The architecture state consists of registers including the general-purpose registers, the control registers, the advanced programmable interrupt controller registers as well as some machine state registers. Logical processors share most resources on the physical processor: caches, execution units, branch predictors, control logic and buses. Developers who thread applications are positioned to take advantage of Hyper-Threading Technology. Threaded applications can immediately pick up all the performance benefits of Hyper-Threading based multiprocessing whenever they are running on an Intel Hyper-Thread enabled processors. Intel C++/Fortran compiler support Hyper-Threading using the OpenMP directive and pragmas guided parallelization. As an example, OpenMP parallel sections of code where section-1 calls an integer-intensive routine and where section-2 calls a floating-point intensive routine can use Hyper-Threading by scheduling section-1 and section-2 onto two different logical processors achieving higher performance by more fully utilizing processor resources. The OpenMP standard API supports a multi-platform, shared-memory, parallel programming in C++, C and Fortran95 on al l Intel architectures and operating systems such as Windows NT, Linux, and UNIX. Simply stated Hyper-Threading Technology (HT Technology) is a more efficient way to use processing power, now coders have to be educated to take advantage of HT Technology.

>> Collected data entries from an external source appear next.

Simulation summary

We ran r²SCAN+rVV10 on the 6-cation-layer unsupported (001) slab of anatase TiO$_2$ (space group I41/amd) (without adsorbed species) (remark: not checked against measurements; these methods wrongly put other TiO2 phases below rutile) and found that its energy relative to the bulk rutile (P42/mnm) phase is 398.6 meV per cation and its energy of the crystal that it was cut from relative to the bulk rutile (P42/mnm) phase is -4.3 meV per cation.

Simulation summary

monoclinic MgCdF4 [No. 13], share: 44
functional: PBE0 with 44% exact exchange
energy gap Eg from PBE0 with a mixing parameter of 44%: 9.53 eV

Simulation summary

At the r2SCAN meta-GGA level, Li2CuGeO4 in P4/nmm shows a volume of 11.6 Å³ per atom. According to r2SCAN meta-GGA, anti-Ruddlesden–Popper Ba4As2O in I4/mmm has a volume of 33.0 Å³ per atom. According to r²SCAN+rVV10, KTaS5 in P2_1 has a volume of 23.2 Å³ per atom. Measurements on KTaS5 (P21/c) find a volume of 23.05 Å³/atom (diffraction). According to r²SCAN+rVV10, K2Sr5O6 in R-3m has a volume of 18.6 Å³ per atom. According to DFT (PBE), Li2BO in P-3m1 has a volume of 7.5 Å³ per atom. At the r²SCAN+rVV10 level, TlI2 in P-3m1 shows a volume of 38.6 Å³ per atom. According to r²SCAN+rVV10, Ag2CdSe2 in P-3m1 has a volume of 21.7 Å³ per atom. According to r2SCAN meta-GGA, V2O5 in I4_1 has a volume of 23.3 Å³ per atom. In the lab, V2O5 (Pmmn) shows a volume of 12.65 Å³/atom (diffraction). According to r2SCAN meta-GGA, Pt3PbBi4 in P6_3/mmc has a volume of 28.3 Å³ per atom. According to r²SCANh, ScBN2 in I-42d has a volume of 8.5 Å³ per atom. At the HSE06 hybrid DFT level, cubic perovskite AgMgF3 shows a volume of 12.3 Å³ per atom. According to DFT (PBE), spinel MnIn2O4 has a volume of 13.6 Å³ per atom. According to r2SCAN meta-GGA, α-GeTe in R3m has a volume of 28.0 Å³ per atom. As measured, GeTe (Fm-3m) has a volume of 26.81 Å³/atom (diffraction). According to DFT (PBEsol), RhTe3 in Pnnm has a volume of 25.0 Å³ per atom. According to r2SCAN meta-GGA, Be2TcN3 in P6_3/mmc has a volume of 8.2 Å³ per atom. At the r2SCAN meta-GGA level, Bi2O2S in Pnnm shows a volume of 18.1 Å³ per atom. At the r2SCAN meta-GGA level, Mo2Ir3B4 in Cmmm (ISPIN = 1) shows a volume of 11.1 Å³ per atom. At the r2SCAN meta-GGA level, LuAgS2 in I41md shows a volume of 21.0 Å³ per atom. According to DFT (PBE), Sr2ScTaO6 in P2_1/c has a volume of 13.4 Å³ per atom. At the r²SCAN+U level, FeHPO4 in P2_1 shows a volume of 10.2 Å³ per atom. At the r2SCAN meta-GGA level, CsFe2Sb2 in Cmcm shows a volume of 28.9 Å³ per atom. Experiment gives CsFe2Sb2 (I4/mmm) a volume of 24.62 Å³/atom (diffraction). At the vdW-DF-cx level, ZnPtO3 in R-3 shows a volume of 10.8 Å³ per atom. According to r²SCAN+rVV10, KCdBr3 in R-3 has a volume of 32.9 Å³ per atom. According to r2SCAN meta-GGA, NaMnH3 in R-3m has a volume of 11.1 Å³ per atom.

{"compound": "TaNi3Pd2", "space_group": "Cmmm", "method": "DFT (r2SCAN)", "colour CIELAB (L*)": 82, "colour CIELAB (a*)": 1, "colour CIELAB (b*)": -1, "colour CIELAB (C*)": 1}
{"compound": "K3CaV2O8", "space_group": "C2/m", "method": "DFT (r2SCAN)", "electron density of states mass [m_e]": 9.8, "effective density of conduction states at 300 K [per cm³]": 7.7e+20, "distance to the next conduction band of its spin [eV]": 2.66, "hole mass [m_e]": 5.2, "hole density of states mass [m_e]": 7.9, "effective density of valence states at 300 K [per cm³]": 5.5e+20}
{"compound": "FeRh7", "space_group": "Fm-3m", "method": "r²SCAN+SOC", "magnetic anisotropy constant [MJ/m³]": -0.59, "magnetic anisotropy energy [meV per magnetic atom]": -0.40}
{"compound": "TmPd2Sn", "space_group": "Fm-3m", "method": "DFT (r2SCAN)", "unscreened plasma energy of free electrons [eV]": 4.75, "lowest plasmon [eV]": 13.11, "plasmonic quality −ε1/ε2 at 633 nm": 0.48, "sunlight absorbed by an opaque piece [%]": 43, "daylight through a 10 nm film [%]": 36, "mean interband ε2 from 800 to 2500 nm": 26}
{"compound": "Cs2PbUS4", "space_group": "P2/m", "method": "r²SCAN+rVV10", "electron effective mass [m_e]": 5.10}
{"compound": "Mn2Ir9Zn", "space_group": "P4/mmm", "method": "DFT (r2SCAN)", "mean Bader basin volume (Mn) [Å³]": 8.9, "mean Bader basin volume (Ir) [Å³]": 15.6, "mean Bader basin volume (Zn) [Å³]": 9.3}
{"compound": "Tl3PmAc2S6", "space_group": "C2/m", "method": "r²SCAN+rVV10", "remark": "4f levels left out", "calculated least direct gap [eV]": 2.46, "calculated band gap with spin-orbit coupling [eV]": 2.18, "calculated least direct gap with spin-orbit coupling [eV]": 2.34}
{"compound": "Cr2CoIr8", "space_group": "C2/m", "method": "DFT (r2SCAN)", "mean Bader basin volume (Cr) [Å³]": 9.0, "mean Bader basin volume (Co) [Å³]": 9.5, "mean Bader basin volume (Ir) [Å³]": 15.4}
{"compound": "MgRuZn", "space_group": "Imma", "method": "DFT (r2SCAN)", "elastic constant (C44) [GPa]": 68.1, "elastic constant (C55) [GPa]": 78.1, "elastic constant (C66) [GPa]": 43.0}
{"compound": "KEu(NH2)4", "space_group": "C2/c", "method": "DFT (r2SCAN)", "nearest neighbours (N–H) [Å]": 1.02, "nearest neighbours (Eu–N) [Å]": 2.42, "nearest neighbours (K–N) [Å]": 2.85}
{"compound": "hexagonal Ni3Sn", "method": "DFT (r2SCAN)", "bulk modulus [GPa]": 187}
{"compound": "PtIrTe6", "space_group": "R-3", "method": "r²SCAN+rVV10", "elastic constant (C11) [GPa]": 143, "elastic constant (C12) [GPa]": 44.7, "elastic constant (C13) [GPa]": 58.7, "elastic constant (C33) [GPa]": 111, "elastic constant (C44) [GPa]": 31.4, "elastic constant (C14) [GPa]": 7.4}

DFT results

- L10 NiPt [P4/mmm], compare: elements: RPBE volume calculated with the RPBE functional 13.72 Å3/atom, RPBE formation energy -0.105 eV atom⁻¹, largest atomic magnetic moment calculated with the RPBE functional 0.81 μ_B [measured: Pt0.5Ni0.5 (alloy, Fm-3m): formation enthalpy = -9.264 kJ/mol (298 K, solid solution, from solid Pt and Ni)]
- Ca2Ag4Sn3GeCl16 [P1]: r²SCAN+rVV10 crystal density 3.62 g/cm³, E_hull (compound itself excluded from the hull) 62 meV per atom, E_coh per atom 3.35 eV atom⁻¹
{"compound": "GdSH", "space_group": "P4/nmm", "system": "at 6 GPa", "method": "GGA-PBEsol", "volume [Å³/atom]": 14.3}
{"compound": "PtIrBaO6", "space_group": "P312, #149", "system": "+1% biaxial strain parallel to (0001), zero out-of-plane strain", "method": "r²SCAN", "largest spin moment on one atom [μB]": 1.363, "energy relative to the unstrained cell [meV/atom]": 2.301, "mean in-plane stress, positive in tension [GPa]": 2.775}
{"compound": "In3BN2As2", "space_group": "Pmm2, #25", "method": "HSE", "theoretical band gap [eV]": 0.00}
{"compound": "Sc2C", "space_group": "P-3m1, #164", "system": "external pressure of 16 GPa", "method": "r²SCAN", "density of states within about 0.2 eV of the Fermi level [states/eV per atom]": 0.659, "mean Fermi velocity [10⁵ m/s]": 2.170}
{"compound": "GaMn2VO6", "space_group": "R3, #146", "system": "+1.6% biaxial strain parallel to (0001)", "method": "HSE", "largest spin moment on one atom [μB]": 4.270}
{"compound": "ZnNi2Co", "space_group": "P4mm, #99", "method": "GGA-PBEsol", "lowest optical phonon at the zone centre (negative if imaginary) [cm⁻¹]": 144.4}
{"compound": "NiCr2SnO6", "space_group": "R3", "system": "-0.75% biaxial strain in the (11-20) plane", "method": "GGA-PBEsol", "net moment [μB/atom]": 0.40}
{"compound": "TiSe2", "space_group": "R-3m", "method": "r2SCAN+D3(BJ)", "volume [Å³/atom]": 23.9, "measured": "TiSe2 (P-3m1): volume 21.60 Å³/atom (diffraction)"}
{"compound": "PtRh2Lu3", "space_group": "P4/mmm, #123", "method": "HSE", "remark": "doubtful", "density of states within about 0.2 eV of the Fermi level [states/eV per atom]": 0.421}
{"compound": "Al2GaN3", "space_group": "P3m1, #156", "method": "GGA-PBEsol", "volume [Å³/atom]": 10.8}
{"compound": "CO2", "space_group": "P42/mnm, #136", "system": "external pressure of 6 GPa", "method": "DFT-LDA", "remark": "doubtful", "hole mass (harmonic mean over directions) [m_e]": 1.780}
{"compound": "Ti7HfB4N4", "space_group": "Cm, #8", "method": "PET-OMat-S (machine-learned potential)", "volume [Å³/atom]": 10.5}
{"compound": "Li2SrBaS2F2", "space_group": "P4mm, #99", "method": "SevenNet-0 (machine-learned potential)", "volume [Å³/atom]": 19.2}
{"compound": "Ir7Sn", "space_group": "Fm-3m", "method": "HSE", "remark": "without LO-TO splitting", "top optical phonon [cm-1]": 227}
{"compound": "MoLiK2O3F3", "space_group": "R3, #146", "method": "r²SCAN", "volume [Å³/atom]": 15.0}
{"compound": "C6Cl3F3", "space_group": "C2/c, #15", "method": "rev-vdW-DF2", "mean electron mass [m_e]": 0.65}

crystal & symmetry & system & method & remark & result \\
\hline
MgSe$_{2}$Zn & #26 & conduction-band electrons & HSE06 + SOC & - & Seebeck coefficient at 900 K (doping 1e+18 per cm³) -416 μV/K; Seebeck coefficient at 900 K (doping 1e+19 per cm³) -226 μV/K; Seebeck coefficient at 900 K (doping 1e+20 per cm³) -80 μV/K \\
NiO$_{6}$TeZr & #163 & - & r²SCAN+U & - & rms displacement at 298 K (Ni, c) 0.081 Å; rms displacement at 298 K (Ni, perpendicular to c) 0.082 Å; rms displacement at 298 K (Zr, c) 0.124 Å; rms displacement at 298 K (Zr, perpendicular to c) 0.064 Å; rms displacement at 298 K (Te, c) 0.066 Å; rms displacement at 298 K (Te, perpendicular to c) 0.058 Å \\
Mg2SiO4 & Fd-3m & at 600 K & r²SCAN & - & frequency below which heat is carried in 100 nm grains (50%) 194 cm-1; frequency below which heat is carried in 100 nm grains (90%) 390 cm-1 \\
Ge$_{3}$Si$_{13}$ & #1 & - & r²SCAN + SOC & The undoped crystal's own electrons and holes change the coefficient by 10 μV/K or more up to 10¹⁹ per cm³ at 900 K, and the second set's often at heavier doping and lower temperature too. Those values hang on the gap, and on giving electrons and holes the same relaxation time. r2SCAN usually makes a gap too narrow. HSE06 gives these bands a gap of 1.06 eV & undoped Seebeck coefficient (600 K) -48 μV/K; undoped Seebeck coefficient (900 K) -13 μV/K \\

Programming Hyper-Threaded Technology

Determining Logical Processors

When Hyper-Threading Technology is used, applications must inquire to the operating system as to the number of logical processors on the system as well as the number of physical processors. This is not only important for determining how the code should run, but for licensed software where the number of physical processors determines the cost of the application.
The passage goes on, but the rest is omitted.